*WHAT YOU ARE ASKED TO DO*
In one to three sentences, explain why the review of Secret Rule's Machination proposes exploring Spanish naval history and examining the writer's "metaphorical musical taste vessel" together.

*SELECTED TEXT*
━━━━
Secret Rule – Machination Review

Secret Rule - MachinationRemember Amaranthe? Say what you want about them as a metal band (which, if you’re being six figure tax return levels of charitable, would be “not so great”), but as a pop band they’re alright. Massive Addictive was catchy, regardless of the fact that it was meticulously crafted by Swedish pop robots, made of 100% candy-coated processed cheese, and equal in substance to a sugar rush. Italy’s Secret Rule is pure processed cheese too, but it’s the Kraft Singles that you left out in the sun after a weekend barbecue and would feel bad giving to your friend on a sandwich as a prank. For those of you who don’t know the joy of Kraft Singles (and thus a masterful grilled cheese), this means that Secret Rule’s second record Machination doesn’t exactly float my boat. Contrarily, my musical tastes may as well be the Spanish Armada and these alt-metallers the Royal Navy. So let’s explore Spanish naval history and examine my metaphorical musical taste vessel, as we can rent the same glass-bottom boat for both.
━━━━
*RECORDS PROVIDED*

Computed values

LaYGeSe in R3m by HISS => calculated band gap 0.0 eV
orthorhombic stannous sulfide in Pnma, under biaxial strain of +2.4% in the (010) plane by DFT-PBEsol (remark: doubtful: it relaxed to a cell whose proportions differ from the given one's by over 8%) => calculated band gap 0.5 eV; vs measured: unstrained SnS (Pnma): band gap = 1.1 eV
InGaSTe2 in Cc, -1% biaxial strain in the (001) plane by TPSSh => calculated band gap 2.0 eV
ordered Ga0.6Al0.4P0.4Sb0.6 in R3m, at the lattice parameters of Ga3Al2As2Sb3 by hybrid DFT (HSE06) => calculated band gap 0.7 eV
NbRhIr2 in P4/mmm by rSCAN => calculated band gap 0.0 eV
HfCoCuSi2 in I-4m2 by hybrid DFT (HSE06) => calculated band gap 0.0 eV
La3CoSn in Pm-3m by HISS+SOC => calculated band gap 0.0 eV
CuGaSSe in I2_12_12_1 by hybrid DFT (HSE06) => calculated band gap 1.7 eV; vs measured: CuGaSSe (I-42d): optical gap = 1.92 eV (temperature not clearly stated, probably 77 K, absorption)
PbZnSSe in P6_3mc by TPSSh => calculated band gap 1.1 eV
Ag2GeTeO6 in R3 by RS-DDH+SOC => calculated band gap 2.6 eV
LiCa4P3N6 in Im-3m by hybrid DFT (HSE06) => calculated band gap 0.0 eV
wurtzite MgSe in P63mc by hybrid DFT (HSE06) => calculated band gap 3.6 eV; vs measured: MgSe (zinc blende, F-43m): band gap = 4.05 eV (300 K)
ordered GeS0.25Se0.25Te0.5 in R3m, under biaxial strain of -1% in the (0001) plane by HSE12s => calculated band gap 0.3 eV
Li5NBr2 in Immm, applied [010]–[100] shear of +1.12% by TASK => calculated band gap 4.2 eV
1T-TaSe2 in P-3m1, -2% uniaxial strain along [1-100] by DFT-PBEsol => calculated band gap 0.0 eV; vs measured: unstrained TaSe2 (P63/mmc): band gap = 0 eV (a metal, no gap)
CuGaC4N4 in P-43m, +1.5% [111] uniaxial strain, lateral dimensions fixed by DD-RSH-CAM (remark: doubtful: differences from other cells or methods may come from unequal k-meshes, smearings or other settings) => calculated band gap 7.4 eV
Lu2O2Te in P-3m1, +0.5% biaxial strain in the (10-10) plane by hybrid DFT (HSE06) => calculated band gap 1.0 eV
Sr2MnSnO6 in I4/m, -1.2% biaxial strain in the (001) plane by hybrid DFT (HSE06) => calculated band gap 2.3 eV
CaYAu2Li2 in Cm by HISS => calculated band gap 0.0 eV
ordered CsNa0.5Li0.5ZnSe2 in C222 by WC => calculated band gap 1.7 eV
AlBP2 in P3m1 by hybrid DFT (HSE06) => calculated band gap 1.2 eV
ordered Mg0.5Cd0.25Zn0.25Te in P-4m2 by DD-RSH-CAM+SOC => calculated band gap 2.5 eV
La2Si3 in Imm2 by hybrid DFT (HSE06) => calculated band gap 0.0 eV
MgPb2SSe2 in Cmc21, on the lattice of MgHg2SSe2 by DFT-PBEsol => calculated band gap 0.3 eV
Computed values

crystal & symmetry & case & functional & result & measured \\
\hline
Ga$_{5}$P$_{4}$As & Imm2, orthorhombic & - & r2SCAN & calculated smallest direct gap 1.850 eV & GaP0.8As0.2 (alloy, F-43m): smallest direct gap 2.44 eV (polycrystal, 1e+17 carriers per cm³, 300 K, electroreflectance) \\
KAlGeO$_{4}$ & I-4, tetragonal & on the lattice of KAlSiO4 & PBEsol & calculated smallest direct gap 4.274 eV & - \\
cesium potassium tin oxide CsKSn$_{2}$O$_{3}$ & C2, monoclinic & - & HSE06 & calculated smallest direct gap 2.162 eV; hole eff. mass (directional harmonic avg.) 0.342 m_0; Voigt–Reuss–Hill shear modulus 13.02 GPa; Hill-averaged Young's modulus 31.88 GPa; ν$_{VRH}$ 0.225; isotropic aggregate V$_{P}$ 2.870 km/s & - \\
potassium thallium sulfide KTlS & P3m1, trigonal & on the lattice of RbTlS & HSE06 & calculated smallest direct gap 2.241 eV & - \\
yttrium copper sulfide YCuS$_{2}$ & P3m1, trigonal & - & HSE06 & calculated smallest direct gap 3.154 eV & - \\
BeCuInSe3 & Cm & - & PBE0 & calculated smallest direct gap 2.068 eV & - \\
gallium aluminum sulfide GaAlS$_{3}$ & R32, rhombohedral & - & r²SCAN0 & calculated smallest direct gap 3.548 eV & - \\
TeO2 & Fdd2 & +1% biaxial strain in the (001) plane & TASK & calculated smallest direct gap 5.034 eV & unstrained TeO2 (alpha-TeO2 (paratellurite), P41212): smallest direct gap 3.79 eV (powder, diffuse reflectance spectroscopy) \\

Q: What does rVV10 give for Mg2Cu (Fm-3m, no. 225) (on the lattice of Mg2Ni)?
A: The density of states within about 0.2 eV of the Fermi energy is 0.451 states/eV per atom and the mean Fermi velocity ⟨vF⟩ is 9.637 10⁵ m/s.

Q: What does WC give for Ca2NiGa3Al4 (P-4m2, no. 115)?
A: The formation enthalpy is -0.35 eV/atom.

Q: What does r2SCAN+rVV10 give for hexagonal Ge2Bi2Te5 (P-3m1, no. 164) (-1.6% biaxial strain in the (0001) plane)?
A: The me* is 0.17 m₀.

Q: What does GGA-PBEsol give for CaCdNb4O12 (C2/m, no. 12) (-1% uniaxial strain along [010])?
A: The cell volume per atom is 12.8 Å3/atom.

| Crystal | Space group | Case | Functional | Remark | Defect formation energy [eV] |
|---|---|---|---|---|---|
| LiCO2 | P21/c | neutral C vacancy, 32-atom cell, from the pure elements | HSE06 hybrid DFT | doubtful: it includes the strain energy of another functional's geometry | 3.60 |
| Se | P2₁2₁2₁ | neutral Li interstitial, 32 atoms per supercell, pure elements as reference | vdW-DF-cx | doubtful: it includes the strain energy of another functional's geometry | -1.31 |
| lithium chromium chloride Li₂CrCl₄ | C2/c | neutral Li monovacancy (6-fold site), 28 atoms per supercell, pure elements as reference | r2SCAN meta-GGA | not the ground state | 2.70 |
| Ba-Rh-Ir-Sn compound Ba₂RhIr₃Sn₄ | P4̄m2 | neutral Ba monovacancy, 30 atoms per supercell, pure elements as reference | MS-PBEl | doubtful: it includes the strain energy of another functional's geometry | 3.53 |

IBrCl2 [P-1, No. 2] was studied in r2SCAN+D3(BJ), where its hole conductivity effective mass (directional harmonic mean) equals 2.188 m_0.

Within DD-r2SCANH, PbZrO3 [R-3c, No. 167] is found to have a theoretical bandgap energy of 4.38 eV.

Within SevenNet-l3i5 (machine-learned potential), MnAl2Si [P63/mmc, No. 194] is found to have a B_0 of 108 GPa.

Within DFT (r2SCAN), Mg2Hg4SeS5 [Cm] is found to have an effective mass of electrons of 0.12 m_0.

ordered In0.5Al0.5P0.25Sb0.75 [P-4m2, No. 115] was studied in GAM (remark: without LO-TO splitting), where its highest optical phonon frequency at Γ equals 315 cm^-1.

Ti2PtNiCu2Al2 [P-4m2] was studied in DFT (LDA) (remark: doubtful: the average over energy may be far from the value at the Fermi level itself, and can even change the other way), where its N(E) within ~0.2 eV of E_F equals 0.466 states/eV per atom.

Within hybrid DFT (HSE06), Ca5VO6 [C2/m] (+1% uniaxial strain along [010]) (remark: not the ground state) is found to have a net magnetization of 0.25 μB/atom.

ordered Si0.3Ge0.7 [R3m, No. 160] (+2% biaxial strain parallel to (0001), zero out-of-plane strain) was studied in DFT-PBEsol, where its E_strained − E_unstrained equals 10.14 meV per atom and its average in-plane stress (tensile positive) equals 3.537 GPa.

DFT results

1. gas-phase dissociation AlMe(OiPr) → AlMe + OiPr: CCSD(T)//ωB97X-D3(BJ) (remark: not checked against measurements) BDE(0 K) 3.46 eV
2. ZrO<sub>2</sub> (polar orthorhombic Pca2₁) doped with Ca on 3.12% of the cation sublattice and charge-balanced by vacancies on 1.56% of O sites, ε<sub>biax</sub> = -2%, (111) film, one Zr<sub>31</sub>CaO<sub>63</sub> SQS, monodomain, axes: 1 long, 3 along P (P = 0 in fluorite): DFT (LDA) (remark: not checked against measurements) piezoelectric stress constant e33 -2.41 C/m², piezoelectric stress constant e31 -0.57 C/m², piezoelectric stress constant e32 -2.03 C/m², piezoelectric stress constant e15 -0.03 C/m², piezoelectric stress constant e24 0.77 C/m²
According to OFR2, W4TaTi3 [Cmm2, #35] has a density of states within about 0.2 eV of the Fermi level of 1.192 states/eV per atom.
Simulation summary

rSCAN run on KNa2Au3C6 (space group C2/m) (remark: doubtful: it includes the strain energy of another functional's geometry) finished: energy of mixing from NaAuC2 and KAuC2 in the P4/mmm structure = 16.71 meV/atom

First-principles data

- SnHf2P (space group No. 194): r2SCAN ε″ (interband, 0.5 eV) 36, ε″ (interband, 0.75 eV) 34, ε″ (interband, 1 eV) 26, ε″ (interband, 1.25 eV) 23, ε″ (interband, 1.5 eV) 22, ε″ (interband, 2 eV) 19
- Co2NiSb6 (space group P-31m): r2SCAN plasma energy ħω_p 3.89 eV, Fermi velocity vF (rms) 5.14 ×10⁵ m/s, ρ0λ product 17.4 ×10⁻¹⁶ Ω m², minimum unscreened plasma frequency 3.60 eV, largest intraband plasma frequency 4.40 eV, figure of merit ρλ along the optimal transport axis 13.5 ×10⁻¹⁶ Ω m²
- TaKCs2Po4 (space group No. 121): r²SCAN+rVV10 conduction-band effective mass 0.87 mₑ
- TiUKO5 (space group No. 15): r²SCAN+U volume 16 Å³/atom
- SnBi2Se4 (space group No. 63): r²SCAN+rVV10 K0 43 GPa
- Al7Ga2W2 (space group No. 12): r2SCAN K0 122 GPa
- C12H20N6O8S2Zn (space group No. 12): r²SCAN+rVV10 shortest O–H distance 0.98 Å, shortest C–H distance 1.08 Å, shortest C–N distance 1.18 Å, shortest O–N distance 1.29 Å, shortest C–S distance 1.62 Å, shortest Zn–N distance 2.07 Å
- C3H5N3O8 (space group Cmc21): r²SCAN+rVV10 shifted to the HSE06 gap long-wavelength refractive index 1.64, high-frequency dielectric constant 2.69, refractive index at a wavelength of 589 nm 1.66, Δn (long-wavelength limit) 0.106, birefringence Δn at 589 nm 0.115, Abbe number 43
- PdV4S8 (space group P63/mmc): r2SCAN Néel point 98 K, mean-field critical temperature 129 K, Weiss temperature 69 K, energy span of the magnon dispersion 111 meV, maximum magnon velocity v_max 27 km/s, minimum magnon velocity v_min 19 km/s
- Au8Pd3Mn4 (space group No. 123): r2SCAN n(Mn 3d) per atom summed over filled states 5.4, centroid of the occupied Mn 3d PDOS (EF = 0) -3.44 eV, n(Pd 4d) per atom summed over filled states 9.5, centroid of the occupied Pd 4d PDOS (EF = 0) -2.76 eV, n(Au 5d) per atom summed over filled states 9.7, centroid of the occupied Au 5d PDOS (EF = 0) -4.81 eV
- MnK3Cs3Br8 (space group No. 166): r²SCAN+U+rVV10 μ0M 0.095 T
- GaBiSr2S5 (space group No. 36): HSE06 theoretical smallest direct gap 2.63 eV, theoretical band gap including spin-orbit coupling 2.15 eV, theoretical minimum direct band gap with spin-orbit coupling 2.47 eV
━━━━
*OUTPUT*
The same glass-bottom boat can be rented for both. The pairing follows from the writer's comparison of their musical tastes to the Spanish Armada and of Secret Rule to the Royal Navy.